Dr. John Van Engen, professor of History at the University of Notre Dame, has received the John Gilmary Shea Prize for his book, Sisters and Brothers of the Common Life: The Devotio Moderna and the World of the Later Middle Ages from the American Catholic Historical Association. The work has been recently published the University of Pennsylvania Press. The decision of the judges was announced at the Association’s Ninetieth annual meeting. In the committee’s judgment, Dr. Van Engen’s book is the best of this year’s works on the history of the Catholic Church broadly considered, from a field of 27 entries.
The citation reads in part as follows:
Those who adhered to the devotio moderna – a group Van Engen refers to throughout his book as “the Modern-Day Devout” – made a profound impression on the late medieval world. Beginning in the 1380s, they set up households organized as communes in various towns throughout northern continental Europe. They pursued a celibate life, held their property in common, and lived under a common discipline that demanded not only prayer but work. All that led some contemporaries to see them as a form of religious order, but they were not. They took no vows, preferring to see their obedience to leaders and common standards as a matter of adherence to gospel law, the law of love, which could be kept meritoriously only in liberty of spirit. Many of their contemporaries thought them strange, and more than a few thought them heretical; yet they proved successful enough at defending their movement to insure its flourishing right into the Reformation period. Luther spoke well of them.
Van Engen is successful because his tool-kit includes a strong interest in institutional history. He notes at one point that “recent approaches to medieval religious life have focused less on matters of socioecclesiastical status, more on religiocultural authority.” He then provides a succinct and accurate explanation of why this has been true and the values that have accrued from such a focus; but in the final analysis he feels that “institution-building was central to the later medieval experience” and it behooves us to pay renewed attention to it. His study of the Devout and their ecclesiastical permutations reveals the wisdom of this advice.

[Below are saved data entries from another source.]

Relaxed surfaces of La4AcNi2Pd2In (P2/m)

Miller indices refer to the conventional cell with roughly a = 8.0 Å, b = 4.0 Å, c = 8.0 Å, beta = 90.8°. A slab's termination, or an adsorbate's site, needn't be the most stable one. Unless it was free, the lattice is the bulk crystal's, which may come from another functional.

A (11-1) slab (4 Ac, 4 In, 16 La, 8 Ni and 8 Pd atoms), relaxed in r2SCAN:
40
Lattice="8.9697 0 0 -1.8796 8.7624 0 0 0 28.916" pbc="T T F"
La 2.128 8.65 8.767
Pd 1.741 1.922 8.858
Ac 4.492 3.812 9.016
La 0.751 4.896 9.357
In -0.952 7.892 9.612
La 7.707 1.872 9.946
Ni 2.898 5.964 10.004
Pd 7.031 5.077 10.257
Ni 5.207 1.169 10.905
La 4.95 7.263 10.89
Ni 1.549 7.714 11.08
La 2.208 1.579 11.675
Pd -0.142 3.665 12.131
La -0.855 6.814 12.738
La 5.934 3.538 12.822
Ac 2.501 5.132 12.816
In 8.047 0.808 13.098
La 4.767 0.071 13.744
Pd 5.159 6.633 13.787
Ni 1.795 0.403 14.465
Ni 3.633 2.463 14.451
Pd 7.359 4.996 15.129
La 0.661 2.796 15.172
In 6.35 2.059 15.818
Ac 1.047 6.497 16.1
La 6.583 8.091 16.094
La 4.402 4.815 16.178
Pd 3.69 7.964 16.785
La 3.22 1.287 17.241
Ni 1.999 3.915 17.836
Ni 0.221 1.697 18.011
La 7.567 4.366 18.026
Pd 5.486 6.552 18.659
Ni 0.65 5.665 18.912
La 6.69 0.994 18.97
In 4.5 3.736 19.304
La 2.797 6.733 19.559
Ac -0.944 7.817 19.9
Pd 3.687 0.944 20.058
La 1.42 2.979 20.149

A (11-1) slab (6 Ac, 6 In, 24 La, 12 Ni and 12 Pd atoms), relaxed in r2SCAN:
60
Lattice="8.9697 0 0 -1.8796 8.7624 0 0 0 35.4569" pbc="T T F"
La 2.125 8.705 8.755
Pd 1.755 1.964 8.891
Ac 4.494 3.837 9.031
La 0.743 4.946 9.315
In -0.949 7.938 9.628
La 7.701 1.896 9.901
Ni 2.896 6.029 9.914
Pd 7.032 5.079 10.272
La 4.954 7.289 10.831
Ni 5.24 1.163 10.928
Ni 1.561 7.713 11.067
La 2.251 1.554 11.706
Pd -0.092 3.626 12.051
La -0.814 6.743 12.713
Ac 2.607 5.091 12.756
La 5.999 3.498 12.895
In 8.115 0.775 13
Pd 5.22 6.598 13.713
La 4.833 0.064 13.813
Ni 1.817 0.433 14.458
Ni 3.594 2.448 14.482
La 0.534 2.892 15.125
Pd 7.215 5.04 15.252
In 6.322 2.13 16.02
Ac 0.906 6.56 16.042
La 6.436 8.144 16.016
La 4.329 4.868 16.259
Pd 3.562 7.989 16.832
La 3.159 1.415 17.165
Ni 0.073 1.809 17.746
Ni 1.812 3.924 17.711
La 7.696 4.318 18.292
Pd 5.413 6.506 18.625
La 6.526 0.864 19.198
In 4.533 3.602 19.437
La 2.539 6.351 19.44
Ac -0.9 7.935 19.415
Pd 3.64 0.692 20.205
La 1.351 2.841 20.332
Ni 7.261 3.284 20.975
Ni 0.068 5.299 20.999
La 6.022 5.668 21.644
Pd 3.756 7.897 21.744
In 2.74 4.957 22.457
La 4.856 2.235 22.561
Ac 8.248 0.642 22.701
La 0.82 7.751 22.744
Pd 1.977 2.107 23.405
La -0.366 4.179 23.751
Ni 7.414 6.781 24.39
Ni 5.615 4.569 24.529
La 4.021 7.206 24.626
Pd 3.823 0.653 25.185
Ni 6.079 8.466 25.543
La 3.154 3.837 25.555
In 0.954 6.557 25.828
La 1.142 0.787 26.142
Ac 6.361 1.895 26.426
Pd 0.13 3.769 26.566
La 6.85 5.79 26.702

A (210) slab (4 Ac, 4 In, 16 La, 8 Ni and 8 Pd atoms), relaxed in r2SCAN with the first 20 atoms held:
40
Lattice="8.0266 0 0 0.1212 11.3181 0 0 0 25.7519" pbc="T T F"
Pd 5.06 2.141 10.729
Ni 7.163 7.76 10.77
La 5.673 10.471 10.887
La 6.989 4.626 11.071
In 8.027 1.404 11.461
Ac 4.074 7.063 11.461
La 1.159 9.499 11.851
La 2.475 3.654 12.036
Pd 2.966 0.666 12.193
Ni 0.985 6.366 12.153
Pd 5.06 4.948 13.559
Ni 7.163 10.567 13.599
La 5.552 1.961 13.716
La 6.989 7.433 13.901
In 8.027 4.211 14.291
Ac 4.074 9.87 14.291
La 1.037 0.988 14.68
La 2.475 6.461 14.865
Pd 2.966 3.473 15.022
Ni 0.985 9.173 14.982
La 5.308 8.247 7.941
Pd 5.509 11.186 8.146
La 7.199 2.108 8.352
Ac 3.9 4.137 8.513
In 8.112 10.036 8.636
Ni 5.946 6.166 9.132
La 0.934 6.777 9.101
La 2.579 0.774 9.259
Pd 2.931 9.157 9.389
Ni 1.184 3.386 9.512
Ni 6.842 2.228 16.24
Pd 5.216 7.775 16.363
La 5.448 4.841 16.493
Ni 2.202 10.767 16.62
La 7.214 10.155 16.651
In 8.063 6.896 17.116
Ac 4.126 1.477 17.239
La 0.828 3.506 17.4
Pd 2.639 5.747 17.605
La 2.84 8.686 17.811

A (10-3) slab (5 Ac, 5 In, 20 La, 10 Ni and 10 Pd atoms), relaxed in r2SCAN:
50
Lattice="3.9858 0 0 0 25.2924 0 0 0 27.3825" pbc="T T F"
La 0 22.379 8.325
Ac 1.993 12.739 8.508
La 0 18.161 8.458
In 1.993 25.207 8.613
Ni 1.993 5.052 8.686
La 0 2.763 8.799
La 0 7.218 8.825
Pd 1.993 9.63 8.834
Pd 1.993 15.924 8.832
Ni 1.993 20.202 9.369
Ni 1.993 22.688 10.216
Pd 1.993 1.875 10.932
La 0 10.457 10.925
La 0 14.959 10.914
In 1.993 17.766 11.115
Pd 1.993 8.084 11.228
La 0 24.909 11.292
Ac 1.993 5.017 11.405
La 0 20.473 11.39
Ni 1.993 12.733 11.608
Ni 1.993 15.094 12.959
Pd 1.993 0.515 13.644
La 0 2.754 13.555
La 0 7.325 13.566
In 1.993 10.052 13.691
Pd 1.993 19.59 13.739
Ac 1.993 22.698 13.691
La 0 12.779 13.817
La 0 17.35 13.828
Ni 1.993 5.011 14.424
Ni 1.993 7.372 15.774
Ac 1.993 15.087 15.978
La 0 24.923 15.992
La 0 20.487 16.091
Pd 1.993 12.02 16.155
In 1.993 2.338 16.268
La 0 5.145 16.468
La 0 9.647 16.458
Pd 1.993 18.229 16.45
Ni 1.993 22.708 17.167
Ni 1.993 25.194 18.013
Pd 1.993 10.474 18.548
Pd 1.993 4.18 18.551
La 0 12.886 18.558
La 0 17.341 18.584
Ni 1.993 15.053 18.696
In 1.993 20.19 18.769
La 0 1.944 18.924
Ac 1.993 7.365 18.874
La 0 23.017 19.057

A (301) slab (5 Ac, 5 In, 20 La, 10 Ni and 10 Pd atoms), relaxed in r2SCAN:
50
Lattice="3.9858 0 0 0 25.4998 0 0 0 27.1328" pbc="T T F"
Pd 1.993 2.552 8.169
Ac 1.993 10.186 8.322
La 0 19.91 8.328
La 0 15.354 8.425
La 0 4.964 8.612
In 1.993 22.797 8.59
La 0 0.098 8.759
Ni 1.993 6.988 8.982
Ni 1.993 13.402 8.98
Pd 1.993 17.608 9.205
Pd 1.993 20.328 10.39
Ni 1.993 24.807 10.746
La 0 7.909 10.81
La 0 12.426 10.758
Ac 1.993 2.576 11.015
Ni 1.993 5.619 10.964
In 1.993 15.196 11.114
La 0 22.738 11.296
Pd 1.993 10.11 11.541
La 0 17.89 11.5
Pd 1.993 12.724 13.02
La 0 0.235 13.221
La 0 4.918 13.164
Ni 1.993 23.635 13.432
In 1.993 7.618 13.566
Ac 1.993 20.368 13.566
Ni 1.993 17.1 13.701
La 0 15.001 13.912
La 0 10.317 13.969
Pd 1.993 2.511 14.113
Pd 1.993 5.125 15.592
La 0 22.845 15.633
La 0 17.997 15.836
In 1.993 0.039 16.019
Ac 1.993 12.66 16.118
Ni 1.993 9.617 16.169
La 0 7.327 16.322
La 0 2.809 16.375
Ni 1.993 15.929 16.387
Pd 1.993 20.407 16.743
Pd 1.993 23.128 17.928
Ni 1.993 1.833 18.153
Ni 1.993 8.247 18.151
La 0 15.138 18.374
La 0 10.271 18.521
In 1.993 17.939 18.542
La 0 25.381 18.707
Ac 1.993 5.049 18.811
La 0 20.826 18.804
Pd 1.993 12.684 18.964

A (100) slab (2 Ac, 2 In, 8 La, 4 Ni and 4 Pd atoms), relaxed in r2SCAN with the first 7 atoms held:
20
Lattice="3.9858 0 0 0 8.0266 0 0 0 30.8871" pbc="T T F"
Pd 1.993 5.06 12.956
La 0 2.475 13.11
La 0 6.989 14.479
Ni 1.993 0.985 14.953
Ac 1.993 4.074 15.935
Ni 1.993 7.163 16.917
La 0 1.159 17.39
Ac 1.993 4.514 7.878
La 0 1.007 9.343
Ni 1.993 6.992 9.412
Pd 1.993 2.931 10.597
La 0 5.521 10.806
In 1.993 0.052 11.939
La 0 5.579 18.724
Pd 1.993 3.034 18.992
In 1.993 0.077 19.848
Pd 1.993 5.185 20.961
La 0 2.644 21.356
Ni 1.993 0.824 22.33
La 0 6.967 22.391

A (001) slab (4 Ac, 4 In, 16 La, 8 Ni and 8 Pd atoms), relaxed in r2SCAN:
40
Lattice="3.9858 0 0 0 16.0709 0 0 0 31.8513" pbc="T T F"
Ac 1.993 12.558 8.029
Pd 1.993 7.19 9.123
Pd 1.993 15.232 9.324
La 0 9.342 9.41
La 0 1.39 9.607
La 0 5.418 10.587
Ni 1.993 11.181 10.639
La 0 13.625 11.011
Ni 1.993 2.934 11.087
In 1.993 7.93 11.835
In 1.993 0.2 12.033
Ni 1.993 5.043 12.696
La 0 10.543 12.866
Ni 1.993 12.917 12.949
La 0 2.694 13.116
La 0 6.801 14.302
La 0 14.846 14.417
Pd 1.993 8.984 14.847
Pd 1.993 1.038 14.943
Ac 1.993 11.907 15.807
Ac 1.993 4.043 16.045
Pd 1.993 14.912 16.908
Pd 1.993 6.966 17.004
La 0 1.104 17.434
La 0 9.149 17.549
La 0 13.256 18.735
Ni 1.993 3.033 18.902
La 0 5.407 18.985
Ni 1.993 10.907 19.155
In 1.993 15.75 19.819
In 1.993 8.02 20.016
La 0 2.325 20.84
Ni 1.993 13.016 20.765
Ni 1.993 4.769 21.212
La 0 10.532 21.264
La 0 14.56 22.245
La 0 6.608 22.441
Pd 1.993 0.718 22.527
Pd 1.993 8.76 22.728
Ac 1.993 3.392 23.823

A (212) slab (5 Ac, 5 In, 20 La, 10 Ni and 10 Pd atoms), relaxed in r2SCAN with the first 16 atoms held:
50
Lattice="11.3188 0 0 5.5283 9.8697 0 0 0 27.1378" pbc="T T F"
La 9.208 9.015 11.826
La 7.422 3.125 12.335
Ni 10.557 2.837 12.502
Ni 6.376 0.457 12.601
La 9.511 0.169 12.768
La 13.253 4.149 13.277
In 1.404 0.823 13.702
Pd 4.916 4.487 13.706
Ac 9.827 5.758 13.702
Pd 14.738 7.029 13.698
La 6.401 7.368 14.127
La 4.615 1.478 14.636
Ni 7.75 1.19 14.803
Ni 9.097 8.68 14.902
La 12.232 8.391 15.069
La 10.446 2.502 15.578
La 3.574 3.862 8.334
Ac 14.851 8.028 8.343
Ni 5.458 5.853 8.35
La 7.517 7.572 8.769
In 7.179 4.075 9.133
Ni 12.89 6.281 9.177
Pd 3.549 0.539 9.285
Pd 10.778 7.931 9.264
La 6.429 0.8 9.621
La 10.351 4.853 9.966
Ni 9.109 2.462 10.436
Ni 13.489 4.364 10.431
La 0.911 1.566 10.456
La 4.78 5.865 11.063
In 4.112 2.513 11.349
Pd 7.861 6.183 11.294
Pd 6.128 8.648 11.281
Ac 12.673 7.527 11.556
In 15.434 8.998 15.912
Ac 6.882 4.216 16.199
Pd 11.71 5.39 16.277
Pd 2.218 2.892 16.365
La 3.424 5.654 16.372
La 7.302 9.833 16.804
Ni 6.046 7.179 16.976
Ni 10.559 9.419 17.117
La 9.383 6.962 17.516
La 7.781 0.871 17.738
Pd 9.363 3.823 17.872
Pd 10.664 1.068 18.168
In 12.617 7.506 18.285
Ac 4.265 1.9 18.507
La 12.018 3.929 18.712
La 4.781 8.093 18.948

A (112) slab (8 Ac, 8 In, 32 La, 16 Ni and 16 Pd atoms), relaxed in r2SCAN with the first 38 atoms held:
80
Lattice="11.3125 0 0 -5.4454 17.0929 0 0 0 26.4346" pbc="T T F"
Ni 2.103 2.608 11.506
Pd 3.595 6.836 11.549
Ni -0.62 11.154 11.506
Pd 0.872 15.383 11.549
La 10.576 2.159 11.657
La 7.854 10.706 11.657
La 4.565 0.752 11.792
La 1.842 9.298 11.792
In -1.318 8.064 11.888
In -4.041 16.611 11.888
La 6.834 6.831 11.984
La 4.111 15.377 11.984
La 0.822 5.423 12.119
La -1.901 13.969 12.119
Pd 7.803 0.746 12.227
Pd 5.081 9.293 12.227
Ni 9.295 4.974 12.27
Ni 6.573 13.521 12.27
Ac 4.295 4.273 13.217
Ac 1.572 12.82 13.217
Ni -0.706 3.572 14.164
Pd 0.786 7.8 14.207
Ni -3.428 12.119 14.164
Pd -1.936 16.347 14.207
La 7.768 3.123 14.315
La 5.045 11.67 14.315
In 9.908 0.482 14.547
La 1.756 1.716 14.45
In 7.185 9.029 14.547
La -0.967 10.262 14.45
La 4.025 7.795 14.643
La 1.302 16.341 14.643
La -1.987 6.387 14.778
La -4.709 14.934 14.778
Pd 4.995 1.71 14.886
Ni 6.487 5.938 14.929
Pd 2.272 10.257 14.886
Ni 3.764 14.485 14.929
Ac 10.236 2.287 7.85
La 2.165 1.208 9.131
In 1.394 7.44 9.139
La -0.951 9.882 9.067
La 3.403 4.819 9.239
Pd 6.357 6.11 9.196
La 4.657 8.418 9.24
Pd 3.719 14.589 9.226
In -1.245 15.481 9.21
La 1.938 16.911 9.298
La -1.611 5.899 9.396
Ni 1.983 10.251 9.448
La 0.941 13.081 9.426
La -4.344 14.418 9.38
Pd 5.252 16.971 9.524
Ni 0.611 3.764 9.611
Pd 8.004 8.347 9.743
Ni -1.695 12.718 9.824
Ni 4.31 2.711 10.284
Ac 7.126 3.41 10.439
Ac 4.403 11.874 10.502
Ac 1.464 5.219 15.933
Ac -1.259 13.683 15.995
Ni 1.557 14.382 16.151
Ni 7.562 4.375 16.611
Pd -2.137 8.746 16.692
Ni 5.257 13.329 16.824
Pd 0.615 0.121 16.911
La 4.926 4.012 17.009
Ni 3.884 6.842 16.987
La 7.478 11.194 17.039
La 3.93 0.182 17.136
La 10.211 2.674 17.054
In 7.112 1.612 17.225
Pd 2.148 2.504 17.208
La 1.21 8.675 17.194
Pd -0.49 10.983 17.239
La 2.464 12.274 17.196
In 4.473 9.653 17.295
La 3.703 15.885 17.303
La 6.818 7.211 17.368
Ac -4.369 14.806 18.585

A (100) slab (4 Ac, 4 In, 16 La, 8 Ni and 8 Pd atoms), relaxed in r2SCAN:
40
Lattice="3.9858 0 0 0 16.0532 0 0 0 31.8691" pbc="T T F"
Ac 1.993 4.692 7.929
La 0 1.09 9.386
Ni 1.993 15.217 9.447
Ni 1.993 7.085 9.535
La 0 9.064 9.485
La 0 13.439 10.468
Pd 1.993 3.018 10.607
La 0 5.55 10.917
Pd 1.993 10.879 10.896
In 1.993 15.982 11.935
In 1.993 8.093 12.09
Pd 1.993 13.099 12.829
La 0 2.446 13.044
Pd 1.993 4.955 13.075
La 0 10.571 13.162
La 0 15.02 14.451
La 0 6.912 14.598
Ni 1.993 0.93 14.889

The work is full of similar conscious attempts to shift away from perspectives that have become so natural to us as to seem unquestionable, all with the aim of throwing new light on the Devout. While discussing the connections between Latin schools and the Brothers of the Common Life, he remarks that “what comes into view is a circle of like-minded schoolmasterly comrades,” then he observes that “this world of late medieval minor clergy has tended to get either overlooked or caricatured.” In less than four lines, he then proceeds to suggest why we should give it more respect.
In short, Van Engen’s book succeeds admirably at showing us why the devotio moderna was important, presenting what has been done on it to date, then exploring new paths to a fuller understanding of the subject.
The prize is named in memory of the famous historian of American Catholicism, John Gilmary Shea (1824-1892), and is partially funded by a bequest of the Reverend Dr. John Whitney Evans of the College of Saint Scholastica, Duluth, Minnesota. It is given each year to the American or Canadian author who, in the opinion of a committee, has made the most original and significant contribution to the historiography of the Catholic Church in the form of a book published during the previous twelve-month period ending June 30.
The Committee on the John Gilmary Shea Prize is composed of three mature scholars who represent different fields of history. This year they were:
- Professor David D. Burr, Chairman, (Virginia Polytechnic Institute and State University), 3352 Indian Meadow Drive, Blacksburg,Virginia 24060-8842
- Professor Peter C. Kent, Department of History, University of New Brunswick, P.O. Box 4400, Fredericton, NB E3B 5A3, Canada
- Professor Thomas C. Reeves (The University of Wisconsin, Parkside), 15725 Two Mile Road, Franksville, WI 53126.
Professor John Von Engen graduated from Calvin College in Grand Rapids Michigan and received his Ph.D. from the University of California, Los Angeles in 1976. He has taught at the University of Notre Dame since 1977. He served as the President of the American Society of Church History from 2005 to 2007 and has received multiple awards including Fellowships from the American Council of Learned Societies and the National Endowment for the Humanities.